◆ Exercise instructions ◆
Exact copies of all the records are to be output.

_ _ _ _ _ _ _

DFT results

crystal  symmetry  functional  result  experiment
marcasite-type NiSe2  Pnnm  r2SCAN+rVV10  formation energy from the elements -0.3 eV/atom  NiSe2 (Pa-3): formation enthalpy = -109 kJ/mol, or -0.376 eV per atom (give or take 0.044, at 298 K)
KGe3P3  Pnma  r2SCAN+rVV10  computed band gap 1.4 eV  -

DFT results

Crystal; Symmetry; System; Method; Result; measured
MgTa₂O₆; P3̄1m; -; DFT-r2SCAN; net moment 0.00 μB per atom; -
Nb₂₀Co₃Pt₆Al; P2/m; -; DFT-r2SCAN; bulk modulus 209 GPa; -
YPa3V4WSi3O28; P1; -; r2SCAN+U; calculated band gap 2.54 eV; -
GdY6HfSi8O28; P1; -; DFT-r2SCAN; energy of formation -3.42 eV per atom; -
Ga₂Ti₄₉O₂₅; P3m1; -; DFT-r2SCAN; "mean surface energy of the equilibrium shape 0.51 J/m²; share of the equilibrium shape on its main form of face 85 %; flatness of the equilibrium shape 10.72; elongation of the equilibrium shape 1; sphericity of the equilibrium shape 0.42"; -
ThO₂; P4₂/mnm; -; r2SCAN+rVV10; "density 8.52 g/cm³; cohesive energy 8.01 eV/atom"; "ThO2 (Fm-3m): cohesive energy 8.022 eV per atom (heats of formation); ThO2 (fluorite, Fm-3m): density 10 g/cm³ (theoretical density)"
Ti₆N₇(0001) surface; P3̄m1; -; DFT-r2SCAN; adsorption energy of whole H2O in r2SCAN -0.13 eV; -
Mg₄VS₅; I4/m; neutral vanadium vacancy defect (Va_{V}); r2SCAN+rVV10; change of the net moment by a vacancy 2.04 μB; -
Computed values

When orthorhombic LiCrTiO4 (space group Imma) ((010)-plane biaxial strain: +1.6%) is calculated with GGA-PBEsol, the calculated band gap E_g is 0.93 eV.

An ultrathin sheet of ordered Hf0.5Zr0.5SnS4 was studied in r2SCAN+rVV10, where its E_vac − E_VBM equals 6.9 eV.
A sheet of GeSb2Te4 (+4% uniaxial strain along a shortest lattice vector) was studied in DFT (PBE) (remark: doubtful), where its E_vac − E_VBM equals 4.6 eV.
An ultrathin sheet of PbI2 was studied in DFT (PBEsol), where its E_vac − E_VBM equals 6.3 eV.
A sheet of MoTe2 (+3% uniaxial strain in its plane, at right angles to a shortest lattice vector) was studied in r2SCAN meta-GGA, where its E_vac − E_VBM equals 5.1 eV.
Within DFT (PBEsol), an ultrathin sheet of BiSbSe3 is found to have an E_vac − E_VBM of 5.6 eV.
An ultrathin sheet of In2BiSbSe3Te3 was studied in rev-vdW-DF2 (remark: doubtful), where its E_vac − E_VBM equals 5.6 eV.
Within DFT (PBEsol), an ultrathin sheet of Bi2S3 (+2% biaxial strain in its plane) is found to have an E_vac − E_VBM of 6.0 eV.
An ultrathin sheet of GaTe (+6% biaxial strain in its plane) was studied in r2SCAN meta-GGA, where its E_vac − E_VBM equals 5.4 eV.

_ _ _ _ _ _ _

◆ Written answer ◆
DFT results

crystal  symmetry  functional  result  experiment
marcasite-type NiSe2  Pnnm  r2SCAN+rVV10  formation energy from the elements -0.3 eV/atom  NiSe2 (Pa-3): formation enthalpy = -109 kJ/mol, or -0.376 eV per atom (give or take 0.044, at 298 K)
KGe3P3  Pnma  r2SCAN+rVV10  computed band gap 1.4 eV  -

DFT results

Crystal; Symmetry; System; Method; Result; measured
MgTa₂O₆; P3̄1m; -; DFT-r2SCAN; net moment 0.00 μB per atom; -
Nb₂₀Co₃Pt₆Al; P2/m; -; DFT-r2SCAN; bulk modulus 209 GPa; -
YPa3V4WSi3O28; P1; -; r2SCAN+U; calculated band gap 2.54 eV; -
GdY6HfSi8O28; P1; -; DFT-r2SCAN; energy of formation -3.42 eV per atom; -
Ga₂Ti₄₉O₂₅; P3m1; -; DFT-r2SCAN; "mean surface energy of the equilibrium shape 0.51 J/m²; share of the equilibrium shape on its main form of face 85 %; flatness of the equilibrium shape 10.72; elongation of the equilibrium shape 1; sphericity of the equilibrium shape 0.42"; -
ThO₂; P4₂/mnm; -; r2SCAN+rVV10; "density 8.52 g/cm³; cohesive energy 8.01 eV/atom"; "ThO2 (Fm-3m): cohesive energy 8.022 eV per atom (heats of formation); ThO2 (fluorite, Fm-3m): density 10 g/cm³ (theoretical density)"
Ti₆N₇(0001) surface; P3̄m1; -; DFT-r2SCAN; adsorption energy of whole H2O in r2SCAN -0.13 eV; -
Mg₄VS₅; I4/m; neutral vanadium vacancy defect (Va_{V}); r2SCAN+rVV10; change of the net moment by a vacancy 2.04 μB; -
Computed values

When orthorhombic LiCrTiO4 (space group Imma) ((010)-plane biaxial strain: +1.6%) is calculated with GGA-PBEsol, the calculated band gap E_g is 0.93 eV.

An ultrathin sheet of ordered Hf0.5Zr0.5SnS4 was studied in r2SCAN+rVV10, where its E_vac − E_VBM equals 6.9 eV.
A sheet of GeSb2Te4 (+4% uniaxial strain along a shortest lattice vector) was studied in DFT (PBE) (remark: doubtful), where its E_vac − E_VBM equals 4.6 eV.
An ultrathin sheet of PbI2 was studied in DFT (PBEsol), where its E_vac − E_VBM equals 6.3 eV.
A sheet of MoTe2 (+3% uniaxial strain in its plane, at right angles to a shortest lattice vector) was studied in r2SCAN meta-GGA, where its E_vac − E_VBM equals 5.1 eV.
Within DFT (PBEsol), an ultrathin sheet of BiSbSe3 is found to have an E_vac − E_VBM of 5.6 eV.
An ultrathin sheet of In2BiSbSe3Te3 was studied in rev-vdW-DF2 (remark: doubtful), where its E_vac − E_VBM equals 5.6 eV.
Within DFT (PBEsol), an ultrathin sheet of Bi2S3 (+2% biaxial strain in its plane) is found to have an E_vac − E_VBM of 6.0 eV.
An ultrathin sheet of GaTe (+6% biaxial strain in its plane) was studied in r2SCAN meta-GGA, where its E_vac − E_VBM equals 5.4 eV.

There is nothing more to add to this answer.